Hacker News new | ask | show | jobs
What if documents of Pandora Papers were enriched with invisible anti-leak marks
6 points by juliet_dem 1724 days ago
What if all documents of Pandora Papers were enriched with invisible marks that can help to determine who compromised each of them? Just imagine! And not only in that case but in each situation, it will be very important to be sure that you can find the source of the leak of your own documents or documents with your personal data. Some people use watermarks, but they can be removed. Only technologies with invisible methods of steganography can really protect your documents. Do you know any solutions that can help with this?
3 comments

By definition, a truly "invisible" watermark cannot be checked. As soon as two copies of the same document differ, the presence of a watermark becomes obvious; if they don't differ, there is no watermark.
As I know there exist technologies that use not invisible watermarks but the steganographic approach and it gives them an opportunity to create millions of copies for each document that will be unique.
> As soon as two copies of the same document differ, the presence of a watermark becomes obvious;

I don't think that part is obvious. Imagine 10 photos or scans of the same page with slightly different cropping. This is quite normal: it's practically impossible to photograph or scan a document and get exactly the same file twice.

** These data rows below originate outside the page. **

Relaxed structures: InGaN2

In InGaN2, one Ga atom in 9 was replaced by Si, Ge or Hg. All runs used one cell of 36 atoms, in which the atoms and the lattice relaxed.

Si substituting for Ga in InGaN2 (P3m1), 1 in 9, relaxed in PBEsol (VASP):
{"group": "R3m", "cell": {"a": 10.034, "c": 16.529}, "sites": [["Ga", "3a", 0, 0, 0.5017], ["Ga", "3a", 0, 0, 0.8343], ["Ga", "18c", 0.001, 0.3369, 0.5022], ["In", "9b", 0.11, 0.2199, 0.0024], ["In", "9b", 0.1103, 0.2205, 0.3338], ["In", "9b", 0.111, 0.2221, 0.6675], ["N", "3a", 0, 0, 0.275], ["N", "3a", 0, 0, 0.6177], ["N", "3a", 0, 0, 0.9501], ["N", "9b", 0.1008, 0.2016, 0.1356], ["N", "9b", 0.1109, 0.2218, 0.7986], ["N", "9b", 0.111, 0.222, 0.4654], ["N", "18c", 0.0012, 0.3334, 0.9516], ["Si", "3a", 0, 0, 0.1689]]}

Ge substituting for Ga in InGaN2 (P3m1), 1 in 9, relaxed in PBEsol (VASP):
{"group": "R3m", "cell": {"a": 10.074, "c": 16.559}, "sites": [["Ga", "3a", 0, 0, 0.502], ["Ga", "3a", 0, 0, 0.8345], ["Ga", "18c", 0.0001, 0.331, 0.8353], ["Ge", "3a", 0, 0, 0.1682], ["In", "9b", 0.1104, 0.5552, 0.0013], ["In", "9b", 0.1107, 0.2214, 0.0008], ["In", "9b", 0.111, 0.222, 0.6678], ["N", "3a", 0, 0, 0.2809], ["N", "3a", 0, 0, 0.6181], ["N", "3a", 0, 0, 0.9507], ["N", "9b", 0.1072, 0.2144, 0.1337], ["N", "9b", 0.1109, 0.2218, 0.7991], ["N", "9b", 0.111, 0.2219, 0.4657], ["N", "18c", 0.0004, 0.3335, 0.9514]]}

Hg substituting for Ga in InGaN2 (P3m1), 1 in 9, spin-polarized, relaxed in PBEsol (VASP):
{"group": "R3m", "cell": {"a": 10.144, "c": 16.566}, "sites": [["Ga", "3a", 0, 0, 0.501], ["Ga", "3a", 0, 0, 0.8347], ["Ga", "18c", 0.0016, 0.331, 0.5014], ["Hg", "3a", 0, 0, 0.1642], ["In", "9b", 0.1077, 0.5539, 0.0033], ["In", "9b", 0.1085, 0.5543, 0.6656], ["In", "9b", 0.111, 0.2221, 0.668], ["N", "3a", 0, 0, 0.2991], ["N", "3a", 0, 0, 0.6184], ["N", "3a", 0, 0, 0.952], ["N", "9b", 0.0812, 0.5406, 0.7941], ["N", "9b", 0.1101, 0.5551, 0.1342], ["N", "9b", 0.1108, 0.5554, 0.4665], ["N", "18c", 0.0016, 0.3343, 0.2845]]}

This is a naturally occurring watermark rather than an intentional one. Scanned images are unlikely to afford sufficient stealth to detect leaks (the potential leakers know that the image they scanned is unique and others have different scanned images). For the standard setup of distributing watermarked documents to people, differently scanned images are unsubtle and therefore not as useful as, say, doctoring the least significant bits of JPEG coefficients.
Naturally occurring differences are necessary if you want to embed the watermark, otherwise detecting it is trivial - you just need to compare two copies. A photo or a scan of a text document can easily weigh 2 MB, that's enough data to embed a watermark in a way that is reasonably difficult to detect. Embedding watermarks that will survive re-encoding while being hard to detect is far more difficult though.
With such a large trove of data from so many different companies i think someone or a group just hacked them. How else would you get this stash?

https://en.m.wikipedia.org/wiki/Pandora_Papers#Data_sources

you have to compare (at least) two independently sourced copies of any document to make sure it hasn't been adulterated by third-parties in-transit

attribution doesn't even have to be hidden: if it's easy enough for someone to stamp unique watermarks for every person's copy of their pdfs, it's just as easy to ++/--/randomize any field, which can just as easily reveal the source (only employee xyz had value 123.010 in field abc, everyone else had 123.01 or 0123.01)